» Your instructions
Out of the material that follows, write out exactly the lines from the line with "Zn -0.007 2.875 4.098" to the line with "O 0.642 -4.271 8.026", both ends included, and no others.

» Task material

╔══

Relaxed structures: MgZnGe2O6

In MgZnGe2O6, one O atom in 24 (3-fold site) was replaced by H, N or F. All runs used one cell of 40 atoms, in which the atoms and the lattice relaxed.

MgZnGe2O6 (R3), relaxed in r2SCAN:
{"group": "R3", "cell": {"a": 4.953, "c": 13.819}, "sites": [["Ge", "3a", 0, 0, 0.156], ["Ge", "3a", 0, 0, 0.8456], ["Mg", "3a", 0, 0, 0.6413], ["O", "9b", 0.0161, 0.636, 0.4215], ["O", "9b", 0.0386, 0.3494, 0.9082], ["Zn", "3a", 0, 0, 0.3681]]}

H substituting for O (3-fold site) in MgZnGe2O6 (R3), 1 in 24, relaxed in r2SCAN:
40
Lattice="0.0071 5.7344 4.578 -4.9736 -2.8801 4.5858 5.0205 -2.8989 4.6251" pbc="T T T"
Ge -0.018 -0.015 2.104
O 0.642 -1.366 3.415
O -1.487 0.126 3.398
O 0.85 1.25 3.386
Zn 2.518 -1.462 4.12
Zn -2.553 -1.41 4.093
Zn -0.013 2.907 4.105
Mg 0.068 0.072 4.895
O -3.356 -2.737 5.829
H -0.674 -1.789 5.847
O -3.183 -0.033 5.818
O 1.773 -2.764 5.899
O 4.062 -1.549 5.897
O 1.828 -0.098 5.872
O -0.831 1.579 5.881
O 1.54 2.753 5.877
O -0.667 4.197 5.851
Ge 0.079 -2.932 6.71
Ge -2.489 1.436 6.711
Ge 2.507 1.415 6.732
Ge 2.535 -1.464 7.065
Ge -2.526 -1.442 7.062
Ge 0.017 2.853 7.061
O 0.651 -4.264 7.98
O -1.471 -2.772 7.964
O 0.906 -1.65 7.983
O 3.157 0.045 7.99
O -1.84 0.102 7.976
O -3.994 1.567 7.956
O 1.012 1.551 7.989
O 3.39 2.633 7.986
O -1.609 2.695 7.999
Zn 0.015 -0.018 8.703
Mg 0.017 -2.89 9.536
Mg -2.463 1.406 9.542
Mg 2.543 1.381 9.548
O -0.637 1.286 10.433
O -0.825 -1.314 10.454
O 1.575 -0.124 10.479
Ge 0.032 -0.054 11.626

H substituting for O (3-fold site) in MgZnGe2O6 (R3), 1 in 24, relaxed in PBEsol:
40
Lattice="0.0085 5.7435 4.59 -5.0162 -2.9022 4.6185 5.0227 -2.8962 4.6295" pbc="T T T"
Ge -0.029 -0.02 2.104
O 0.637 -1.365 3.43
O -1.505 0.115 3.407
O 0.821 1.266 3.413
Zn 2.519 -1.457 4.123
Zn -2.57 -1.424 4.075
Zn -0.027 2.934 4.124
Mg 0.048 0.067 4.912
O 1.732 -2.762 5.907
O -3.367 -2.734 5.885
H -0.747 -1.771 5.86
O 4.046 -1.548 5.889
O -3.159 -0.1 5.853
O 1.818 -0.101 5.878
O -0.842 1.573 5.902
O 1.536 2.762 5.888
O -0.676 4.192 5.855
Ge 0.039 -2.927 6.733
Ge -2.501 1.425 6.741
Ge 2.511 1.418 6.745
Ge -2.598 -1.464 7.14
Ge 2.515 -1.465 7.078
Ge 0.012 2.849 7.085
O 0.617 -4.269 8.018
O -1.517 -2.77 7.998
O 0.878 -1.661 8.017
O 3.149 0.049 8.014
O -1.851 0.062 8.005
O -4.012 1.549 8.002
O 1.007 1.546 8.021
O 3.391 2.646 8.009
O -1.628 2.682 8.035
Zn 0.007 -0.021 8.733
Mg 0.002 -2.912 9.584
Mg -2.499 1.396 9.588
Mg 2.518 1.384 9.575
O -0.851 -1.331 10.496
O 1.544 -0.139 10.502
O -0.667 1.288 10.465
Ge 0 -0.061 11.669

N substituting for O (3-fold site) in MgZnGe2O6 (R3), 1 in 24, spin-polarized, relaxed in r2SCAN:
40
Lattice="-0.0054 5.7029 4.5853 -4.9659 -2.8856 4.6335 4.9627 -2.8898 4.6273" pbc="T T T"
Ge -0.003 -0.013 2.119
O 0.642 -1.369 3.379
O -1.495 0.127 3.386
O 0.86 1.224 3.381
Zn 2.475 -1.466 4.144
Zn -2.493 -1.409 4.148
Zn -0.007 2.864 4.105
Mg 0.028 0.023 4.916
O 1.666 -2.759 5.915
O -3.329 -2.739 5.892
O 4.004 -1.566 5.894
N -0.942 -1.536 5.917
O -3.2 -0.096 5.893
O 1.802 -0.109 5.889
O -0.86 1.567 5.89
O 1.51 2.721 5.871
O -0.676 4.183 5.852
Ge -2.498 1.389 6.742
Ge 2.473 1.395 6.748
Ge 0.014 -2.924 6.772
Ge -2.484 -1.486 7.09
Ge 2.479 -1.472 7.069
Ge -0.01 2.827 7.057
O 0.634 -4.268 8.029
O 0.858 -1.664 8.015
O -1.85 0.039 8.009
O 3.11 0.028 8.009
O -3.983 1.53 8.005
O 0.977 1.53 8
O -1.621 2.648 8.017
O 3.344 2.615 7.998
O -1.515 -2.794 8.066
Zn -0.003 -0.031 8.754
Mg -0.03 -2.915 9.597
Mg -2.491 1.369 9.576
Mg 2.48 1.364 9.575
O -0.858 -1.328 10.517
O 1.512 -0.158 10.51
O -0.682 1.282 10.491
Ge -0.009 -0.073 11.686

N substituting for O (3-fold site) in MgZnGe2O6 (R3), 1 in 24, spin-polarized, relaxed in PBEsol:
40
Lattice="-0.0093 5.7288 4.5899 -4.9842 -2.8941 4.6366 4.9685 -2.8956 4.6187" pbc="T T T"
Ge -0.009 -0.011 2.119
O 0.641 -1.369 3.387
O -1.505 0.126 3.395
O 0.857 1.23 3.388
Zn 2.478 -1.47 4.134
Zn -0.007 2.875 4.098
Zn -2.488 -1.42 4.176
Mg 0.019 0.026 4.929
O 1.66 -2.753 5.896
O -3.347 -2.743 5.889
O 4 -1.566 5.881
N -0.972 -1.536 5.904
O -3.218 -0.095 5.891
O 1.804 -0.103 5.88
O -0.869 1.583 5.889
O 1.501 2.737 5.865
O -0.682 4.202 5.852
Ge -2.513 1.397 6.742
Ge 2.475 1.407 6.743
Ge -0.002 -2.925 6.751
Ge -2.496 -1.487 7.095
Ge 2.474 -1.47 7.064
Ge -0.017 2.846 7.062
O 0.642 -4.271 8.026
O 0.84 -1.657 8.009
O -1.862 0.048 8.02
O 3.112 0.037 8.013
O -3.997 1.537 8.018
O 0.975 1.54 8.007
O 3.344 2.633 8.003
O -1.636 2.662 8.028
O -1.524 -2.808 8.069
Zn -0.011 -0.022 8.749
Mg -0.045 -2.918 9.591
Mg -2.511 1.381 9.587
Mg 2.474 1.379 9.578
O -0.869 -1.32 10.511
O 1.499 -0.151 10.498
O -0.693 1.288 10.483
Ge -0.019 -0.059 11.689

F substituting for O (3-fold site) in MgZnGe2O6 (R3), 1 in 24, relaxed in r2SCAN:
40
Lattice="0.0015 5.7228 4.6048 -5.0208 -2.9028 4.655 5.0084 -2.8939 4.6472" pbc="T T T"
Ge -0.036 -0.034 2.114
O 0.646 -1.363 3.397
O -1.524 0.105 3.394
O 0.794 1.26 3.439
Zn -2.545 -1.443 4.089
Zn 2.52 -1.437 4.114
Zn -0.052 2.927 4.17
Mg 0.041 0.046 4.934
F -0.814 -1.534 5.803
O 1.651 -2.771 5.95
O 4.025 -1.566 5.909
O -3.149 -0.133 5.925
O 1.823 -0.11 5.893
O -0.851 1.554 5.932
O 1.535 2.746 5.913
O -0.695 4.175 5.872
O -3.359 -2.716 5.955
Ge -2.492 1.41 6.789
Ge 2.496 1.4 6.773
Ge 0.06 -2.992 6.864
Ge 2.5 -1.471 7.095
Ge 0.008 2.825 7.103
Ge -2.654 -1.454 7.215
O -1.516 -2.736 7.971
O 0.863 -1.685 8.047
O -1.866 0.025 8.048
O 3.122 0.03 8.038
O -4.016 1.521 8.045
O 0.99 1.525 8.039
O 3.376 2.628 8.027
O 0.599 -4.309 8.108
O -1.627 2.643 8.056
Zn -0.007 -0.041 8.773
Mg -2.511 1.385 9.644
Mg 2.476 1.371 9.606
Mg 0.01 -2.935 9.686
O -0.678 1.3 10.545
O -0.867 -1.353 10.561
O 1.525 -0.163 10.569
Ge -0.018 -0.109 11.734

F substituting for O (3-fold site) in MgZnGe2O6 (R3), 1 in 24, relaxed in PBEsol:
40
Lattice="0.0031 5.7385 4.6061 -5.0319 -2.9126 4.6569 5.0266 -2.906 4.6554" pbc="T T T"
Ge -0.03 -0.033 2.114
O 0.654 -1.364 3.409
O -1.524 0.1 3.404
O 0.798 1.264 3.443
Zn -2.554 -1.448 4.074
Zn 2.53 -1.442 4.113
Zn -0.049 2.932 4.164
Mg 0.043 0.042 4.943
F -0.829 -1.538 5.821
O -3.358 -2.721 5.95
O 4.037 -1.576 5.912
O -3.149 -0.14 5.92
O 1.836 -0.12 5.891
O -0.849 1.562 5.929
O 1.539 2.75 5.911
O -0.689 4.183 5.868
O 1.66 -2.779 5.953
Ge -2.497 1.413 6.79
Ge 2.505 1.401 6.776
Ge 0.065 -3.005 6.872
Ge 2.513 -1.48 7.105
Ge 0.012 2.832 7.108
Ge -2.65 -1.461 7.215
O -1.515 -2.752 7.988
O 0.996 1.521 8.05
O 3.384 2.634 8.043
O 0.606 -4.324 8.127
O 0.868 -1.694 8.066
O -1.862 0.024 8.058
O 3.139 0.03 8.052
O -4.023 1.519 8.053
O -1.632 2.65 8.07
Zn -0.002 -0.046 8.776
Mg 2.491 1.37 9.618
Mg 0.018 -2.947 9.703
Mg -2.512 1.384 9.653
O -0.671 1.297 10.548
O -0.863 -1.355 10.562
O 1.532 -0.168 10.573
Ge -0.013 -0.115 11.745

╚══

» Problem solution
Zn -0.007 2.875 4.098
Zn -2.488 -1.42 4.176
Mg 0.019 0.026 4.929
O 1.66 -2.753 5.896
O -3.347 -2.743 5.889
O 4 -1.566 5.881
N -0.972 -1.536 5.904
O -3.218 -0.095 5.891
O 1.804 -0.103 5.88
O -0.869 1.583 5.889
O 1.501 2.737 5.865
O -0.682 4.202 5.852
Ge -2.513 1.397 6.742
Ge 2.475 1.407 6.743
Ge -0.002 -2.925 6.751
Ge -2.496 -1.487 7.095
Ge 2.474 -1.47 7.064
Ge -0.017 2.846 7.062
O 0.642 -4.271 8.026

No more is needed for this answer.